---------- Text passage ----------
2)My second cluster of concerns centers around Christology. Do Dupuis’ and Heim’s understandings of how Christ is Savior, how He relates to the Spirit and the Church, undermine the need for Gospel witness or the necessity of Christian conversion? If not, how so? Their Christologies seem to me to have this, perhaps unintentional, consequence. As a missiologist living in a predominantly Buddhist context, this is an urgently practical question for me. In their elaborations of Christ as “constitutive” and “unique,” but not “absolute” or “exclusive” Savior, I sense some unresolved ambiguity.
----------
* What to produce
According to the text passage, in what kind of context does the missiologist live?
---------- Data supplied ----------
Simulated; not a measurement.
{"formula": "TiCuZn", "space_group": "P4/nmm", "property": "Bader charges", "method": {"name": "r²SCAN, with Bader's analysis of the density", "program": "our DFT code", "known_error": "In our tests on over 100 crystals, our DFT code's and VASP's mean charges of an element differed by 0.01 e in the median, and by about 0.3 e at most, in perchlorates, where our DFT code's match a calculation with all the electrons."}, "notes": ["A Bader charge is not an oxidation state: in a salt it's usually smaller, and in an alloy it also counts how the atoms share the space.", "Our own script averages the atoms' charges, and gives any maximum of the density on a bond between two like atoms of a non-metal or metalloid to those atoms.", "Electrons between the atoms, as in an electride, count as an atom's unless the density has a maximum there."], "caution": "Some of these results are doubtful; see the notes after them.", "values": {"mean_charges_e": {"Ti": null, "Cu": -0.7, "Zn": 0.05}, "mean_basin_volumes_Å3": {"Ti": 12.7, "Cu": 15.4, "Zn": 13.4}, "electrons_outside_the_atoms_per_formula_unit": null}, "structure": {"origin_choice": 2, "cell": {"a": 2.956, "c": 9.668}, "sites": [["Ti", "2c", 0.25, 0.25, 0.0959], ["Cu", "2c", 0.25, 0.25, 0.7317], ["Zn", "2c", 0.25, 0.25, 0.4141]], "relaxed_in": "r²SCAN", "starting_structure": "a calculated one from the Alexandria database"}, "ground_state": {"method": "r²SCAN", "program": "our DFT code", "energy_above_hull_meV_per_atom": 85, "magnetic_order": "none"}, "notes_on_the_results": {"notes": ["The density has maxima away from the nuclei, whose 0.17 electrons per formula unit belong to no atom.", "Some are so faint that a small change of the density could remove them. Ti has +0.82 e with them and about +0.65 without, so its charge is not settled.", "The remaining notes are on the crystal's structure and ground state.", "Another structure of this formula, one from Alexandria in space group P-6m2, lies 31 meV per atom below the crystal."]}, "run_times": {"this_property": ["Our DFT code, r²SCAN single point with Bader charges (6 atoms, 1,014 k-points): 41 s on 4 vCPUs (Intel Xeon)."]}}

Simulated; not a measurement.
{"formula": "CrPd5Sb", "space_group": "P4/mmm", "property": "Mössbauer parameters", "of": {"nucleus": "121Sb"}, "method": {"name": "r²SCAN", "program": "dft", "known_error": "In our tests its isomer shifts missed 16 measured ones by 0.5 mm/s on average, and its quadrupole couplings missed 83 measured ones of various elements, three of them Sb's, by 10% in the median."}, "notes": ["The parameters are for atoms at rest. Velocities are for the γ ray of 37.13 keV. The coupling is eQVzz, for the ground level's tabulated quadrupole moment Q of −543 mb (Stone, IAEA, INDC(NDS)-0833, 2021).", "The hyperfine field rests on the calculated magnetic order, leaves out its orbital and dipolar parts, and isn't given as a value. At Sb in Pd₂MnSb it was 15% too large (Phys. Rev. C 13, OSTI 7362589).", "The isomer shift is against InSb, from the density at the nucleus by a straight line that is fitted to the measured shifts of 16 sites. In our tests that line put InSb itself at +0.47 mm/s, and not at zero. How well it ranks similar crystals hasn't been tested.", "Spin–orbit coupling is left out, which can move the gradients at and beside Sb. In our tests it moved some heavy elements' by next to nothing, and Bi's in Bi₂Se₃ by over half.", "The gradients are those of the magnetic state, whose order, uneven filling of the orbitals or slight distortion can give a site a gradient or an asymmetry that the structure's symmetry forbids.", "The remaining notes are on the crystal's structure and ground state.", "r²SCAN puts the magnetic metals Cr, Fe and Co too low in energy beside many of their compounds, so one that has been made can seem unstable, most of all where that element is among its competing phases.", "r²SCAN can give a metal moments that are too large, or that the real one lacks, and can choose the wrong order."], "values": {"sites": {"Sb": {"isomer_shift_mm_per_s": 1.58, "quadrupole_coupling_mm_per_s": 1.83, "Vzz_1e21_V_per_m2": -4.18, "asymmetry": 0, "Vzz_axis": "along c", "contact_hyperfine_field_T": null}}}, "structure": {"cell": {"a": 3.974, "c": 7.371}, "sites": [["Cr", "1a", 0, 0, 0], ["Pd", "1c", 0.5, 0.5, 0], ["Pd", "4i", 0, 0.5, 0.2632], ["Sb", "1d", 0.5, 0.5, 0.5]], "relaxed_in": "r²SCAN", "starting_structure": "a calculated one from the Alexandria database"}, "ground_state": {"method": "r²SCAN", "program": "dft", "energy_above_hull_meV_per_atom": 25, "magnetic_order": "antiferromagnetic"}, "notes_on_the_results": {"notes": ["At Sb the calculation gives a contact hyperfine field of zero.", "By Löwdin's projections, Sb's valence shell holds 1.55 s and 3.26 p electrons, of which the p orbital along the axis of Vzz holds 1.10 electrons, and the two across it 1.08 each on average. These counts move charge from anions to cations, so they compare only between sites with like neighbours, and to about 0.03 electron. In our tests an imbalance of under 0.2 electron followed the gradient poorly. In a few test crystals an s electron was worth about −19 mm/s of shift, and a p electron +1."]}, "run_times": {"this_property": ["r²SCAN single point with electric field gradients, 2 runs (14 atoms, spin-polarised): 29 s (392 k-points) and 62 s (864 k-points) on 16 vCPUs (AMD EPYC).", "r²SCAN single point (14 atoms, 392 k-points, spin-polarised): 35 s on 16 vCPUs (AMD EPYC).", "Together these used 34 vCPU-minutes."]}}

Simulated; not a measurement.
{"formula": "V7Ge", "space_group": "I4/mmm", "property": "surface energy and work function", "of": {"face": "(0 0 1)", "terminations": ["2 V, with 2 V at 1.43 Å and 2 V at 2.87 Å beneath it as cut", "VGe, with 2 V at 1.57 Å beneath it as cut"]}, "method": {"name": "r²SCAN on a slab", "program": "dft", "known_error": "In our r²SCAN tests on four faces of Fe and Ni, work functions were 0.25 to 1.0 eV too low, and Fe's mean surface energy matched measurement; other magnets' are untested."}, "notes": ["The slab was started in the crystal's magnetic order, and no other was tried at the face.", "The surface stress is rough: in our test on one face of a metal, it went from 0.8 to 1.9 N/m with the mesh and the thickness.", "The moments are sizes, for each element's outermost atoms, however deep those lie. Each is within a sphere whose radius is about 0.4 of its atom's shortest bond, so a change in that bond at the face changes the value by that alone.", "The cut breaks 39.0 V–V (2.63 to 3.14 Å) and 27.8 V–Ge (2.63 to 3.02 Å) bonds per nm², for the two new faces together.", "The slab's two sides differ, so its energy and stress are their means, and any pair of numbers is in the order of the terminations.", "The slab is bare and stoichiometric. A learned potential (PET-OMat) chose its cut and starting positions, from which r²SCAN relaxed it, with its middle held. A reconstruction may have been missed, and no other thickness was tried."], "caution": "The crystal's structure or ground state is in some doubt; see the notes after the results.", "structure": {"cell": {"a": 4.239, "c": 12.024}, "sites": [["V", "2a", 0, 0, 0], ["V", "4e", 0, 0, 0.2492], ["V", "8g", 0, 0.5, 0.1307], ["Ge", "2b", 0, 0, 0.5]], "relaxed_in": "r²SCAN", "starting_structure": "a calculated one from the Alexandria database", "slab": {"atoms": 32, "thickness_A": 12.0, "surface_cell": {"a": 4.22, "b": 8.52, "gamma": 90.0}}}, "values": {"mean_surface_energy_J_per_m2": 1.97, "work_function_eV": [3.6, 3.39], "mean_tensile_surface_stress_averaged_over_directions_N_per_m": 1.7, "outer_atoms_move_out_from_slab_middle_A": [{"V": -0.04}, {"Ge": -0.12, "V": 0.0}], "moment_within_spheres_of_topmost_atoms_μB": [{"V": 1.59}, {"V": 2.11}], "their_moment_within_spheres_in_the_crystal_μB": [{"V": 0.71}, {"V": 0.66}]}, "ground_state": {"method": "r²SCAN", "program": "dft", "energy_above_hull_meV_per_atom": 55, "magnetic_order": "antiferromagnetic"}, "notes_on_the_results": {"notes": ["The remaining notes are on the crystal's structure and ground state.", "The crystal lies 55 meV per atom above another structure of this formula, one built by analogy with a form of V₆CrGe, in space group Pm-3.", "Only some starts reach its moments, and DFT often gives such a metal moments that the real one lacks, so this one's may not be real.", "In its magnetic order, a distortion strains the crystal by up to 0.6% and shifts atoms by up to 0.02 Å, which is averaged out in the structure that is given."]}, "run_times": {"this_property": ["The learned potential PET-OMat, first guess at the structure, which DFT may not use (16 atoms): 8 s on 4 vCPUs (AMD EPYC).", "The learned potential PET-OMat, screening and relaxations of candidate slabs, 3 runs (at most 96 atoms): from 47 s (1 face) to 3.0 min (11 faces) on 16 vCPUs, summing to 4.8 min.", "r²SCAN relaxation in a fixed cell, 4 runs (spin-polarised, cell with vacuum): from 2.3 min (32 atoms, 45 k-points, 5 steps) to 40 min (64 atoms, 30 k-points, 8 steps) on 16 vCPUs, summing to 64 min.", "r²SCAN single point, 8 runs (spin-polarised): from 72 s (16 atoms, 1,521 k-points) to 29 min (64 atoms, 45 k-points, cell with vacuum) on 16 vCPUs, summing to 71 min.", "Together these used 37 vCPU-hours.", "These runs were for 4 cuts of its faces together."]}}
----------
* Worked solution
A predominantly Buddhist context.